For some systems the answer is “a service produces events directly.” A user clicks “buy now,” the order service writes a OrderPlaced event to Kafka, downstream consumers do their thing. That works when the only consequence of the click is the event. It stops working the moment the order also has to be written to a database, which is most of the time, because services in real systems own state and the state lives in OLTP databases.

The moment a service has to update its database and publish an event, you are facing the dual-write problem. It is one of those problems that looks trivial at first and is actually a small distributed-transactions question in disguise, with the same answers (and the same trade-offs) as every other distributed-transactions question in this course.

The dual-write problem

The naive shape:

def place_order(order):
    db.insert(order)
    kafka.publish("orders", OrderPlaced(order))

Two operations. Two systems. No shared transaction. There is no protocol that makes “write to Postgres and write to Kafka” atomic, because Postgres and Kafka have separate notions of commit and no shared coordinator. The pair of writes either both succeed, or both fail, or one succeeds while the other fails.

The first two outcomes are fine. The third is the bug. There are two flavours of it.

DB succeeds, Kafka fails. The order is in the database. The event is not in Kafka. Downstream consumers (warehouse, billing, email confirmation) never hear about the order. The user sees a confirmation page (because the API returned 200 after the DB write), but their package never ships. The state of the world is inconsistent with what the rest of the system thinks the state of the world is.

Kafka succeeds, DB fails. The event is in Kafka. The order is not in the database. Downstream consumers process a phantom order. The warehouse picks an order that does not exist. Billing charges a card for a row that nobody can look up. The system has told the world a lie.

Both flavours happen in production. They happen because the network between the service and one of the two systems blips at exactly the wrong moment, because a process is killed between the two writes, because a deploy lands mid-flight, because the database is briefly under heavy load and the second write times out. The window is small, but it is not zero, and at scale “small probability” turns into “happens every Tuesday.”

The instinct is to wrap the two writes in a try/catch and “rollback” if the second one fails. That instinct is wrong. If the Kafka publish fails, you can roll back the database transaction, sure. If the database commit succeeds and then the Kafka publish fails, you cannot roll back the database, because it has already committed. If the Kafka publish succeeds and the database fails, you cannot un-publish from Kafka. There is no symmetric rollback available, because the two systems do not coordinate.

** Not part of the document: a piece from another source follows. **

0.7009, 0.7824], ["Ti", 0.6192, 0.1354, 0.6436], ["O", 0.5, 0.3506, 0.764], ["O", 0.6399, 0.5436, 0.7578], ["O", 0.4052, 0.7844, 0.5764], ["O", 0.392, 0.9208, 0.8085], ["O", 0.2171, 0.8081, 0.6436], ["O", 0.5014, 0.4548, 0.5914], ["Ti", 0.9407, 0.589, 0.5748], ["O", 0.0784, 0.161, 0.8686], ["O", 0.1587, 0.705, 0.558], ["O", 0.7637, 0.8367, 0.6635], ["O", 0.8305, 0.6762, 0.7961], ["O", 0.5855, 0.4749, 0.6699], ["O", 0.9635, 0.885, 0.6972], ["O", 0.0714, 0.6827, 0.8646], ["O", 0.8869, 0.3241, 0.8616], ["O", 0.7702, 0.4627, 0.9569], ["Ti", 0.8625, 0.367, 0.9216], ["O", 0.2057, 0.7249, 0.4681], ["O", 0.7073, 0.0822, 0.8627], ["O", 0.5813, 0.8472, 0.8869], ["O", 0.9507, 0.6942, 0.6202], ["O", 0.1185, 0.124, 0.9811], ["O", 0.0532, 0.522, 0.4678], ["O", 0.6519, 0.7767, 0.7324], ["Ti", 0.8901, 0.7256, 0.671], ["O", 0.302, 0.1576, 0.8506], ["Ti", 0.7121, 0.4758, 0.7123], ["Ti", 0.3013, 0.3777, 0.7501], ["Ti", 0.1008, 0.5954, 0.9184], ["O", 0.6692, 0.399, 0.8264], ["O", 0.4701, 0.8007, 0.6628], ["O", 0.0336, 0.7121, 0.9537], ["Ti", 0.7492, 0.2595, 0.8462], ["O", 0.5259, 0.1857, 0.692], ["O", 0.8818, 0.933, 0.5486], ["O", 0.9888, 0.9283, 0.4674], ["O", 0.8757, 0.3747, 0.4421], ["O", 0.7444, 0.202, 0.7826], ["O", 0.707, 0.2266, 0.4714], ["O", 0.5232, 0.0469, 0.4719], ["O", 0.1232, 0.1181, 0.4416], ["Al", 0.2216, 0.4611, 0.5741], ["Ti", 0.7422, 0.9788, 0.5772], ["O", 0.2632, 0.2647, 0.9165], ["Ti", 0.4293, 0.9041, 0.9245], ["O", 0.6231, 0.6234, 0.4428], ["O", 0.2191, 0.5429, 0.9564], ["O", 0.4966, 0.2604, 0.5278]]}, "definitions": "The barrier for holes is the channel's valence edge less the insulator's, and that for electrons is the insulator's conduction edge less the channel's. By our own rule, the glass's valence edge passes over one filled level for every 20 anions, which in oxides usually puts it 0.2 to 0.7 eV under the highest, and with nitrogen can put it further. Its conduction edge passes over up to as many empty levels that are spread over fewer than ten atoms.", "run_times": ["r²SCAN and HSE06 on the channel's crystal in our DFT code (8 atoms): 26 s on 16 vCPUs (Intel Xeon).", "melt, quench and vibrations of the glass with PET-MAD, 6 runs (106 atoms): 2,330 to 3,290 s each on 4 vCPUs (AMD EPYC).", "r²SCAN relaxation of the glass in our DFT code, 6 runs (106 atoms): 191 to 702 s each on 16 vCPUs (AMD EPYC, Intel Xeon).", "levels of the glass in our DFT code, once with HSE06 and twice with dielectric-dependent PBE0, 6 runs (106 atoms): 245 to 395 s each on 16 vCPUs (AMD EPYC).", "melt and quench of the insulator on the channel with PET-MAD, 10 runs (222 atoms): 589 to 4,146 s each on 16 vCPUs (AMD EPYC, Intel Xeon).", "r²SCAN relaxation of the stack in our DFT code, 10 runs (222 atoms): 184 to 561 s each on 16 vCPUs (AMD EPYC, Intel Xeon)."]}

The failure mode you cannot avoid by code-level defensiveness is the one where the network partitions you mid-flight. The first write returned success. The process is killed. The second write never happens. There is no finally block in the world that fixes this, because the process is not running.

The dual-write problem has to be solved at the architecture layer, not the function layer. Two patterns solve it well, and they target slightly different shapes of the problem. Both are common in production. Many systems use both, for different event types.

Solution 1: Change Data Capture

CDC inverts the problem. Instead of asking the application to write to two systems, you let the application write to one, the database, and you let a separate process turn the database’s commit log into events.

Every transactional database keeps a write-ahead log of every change it has ever made. Postgres calls it the WAL. MySQL calls it the binary log. SQL Server, Oracle, and the cloud databases all have their equivalents. The log is the source from which the database itself reconstructs state on crash recovery and replicates to read replicas. It is durable, ordered, and includes every committed change.

CDC tooling reads that log, turns each row change into a structured event, and publishes the event to Kafka. The application service writes to the database normally. It does not know CDC exists. The database commit and the event publication are no longer two writes the application has to coordinate; the event publication is a downstream consequence of the commit, derived by reading the same log the database itself uses for replication.

The dominant tool in the open-source world is Debezium, a CDC framework built on Kafka Connect. Debezium has connectors for Postgres, MySQL, SQL Server, MongoDB, Oracle, and several others. Each connector parses the database-specific log format and emits a normalised event shape (before/after row state, operation type, source metadata) to a Kafka topic, one topic per source table by default.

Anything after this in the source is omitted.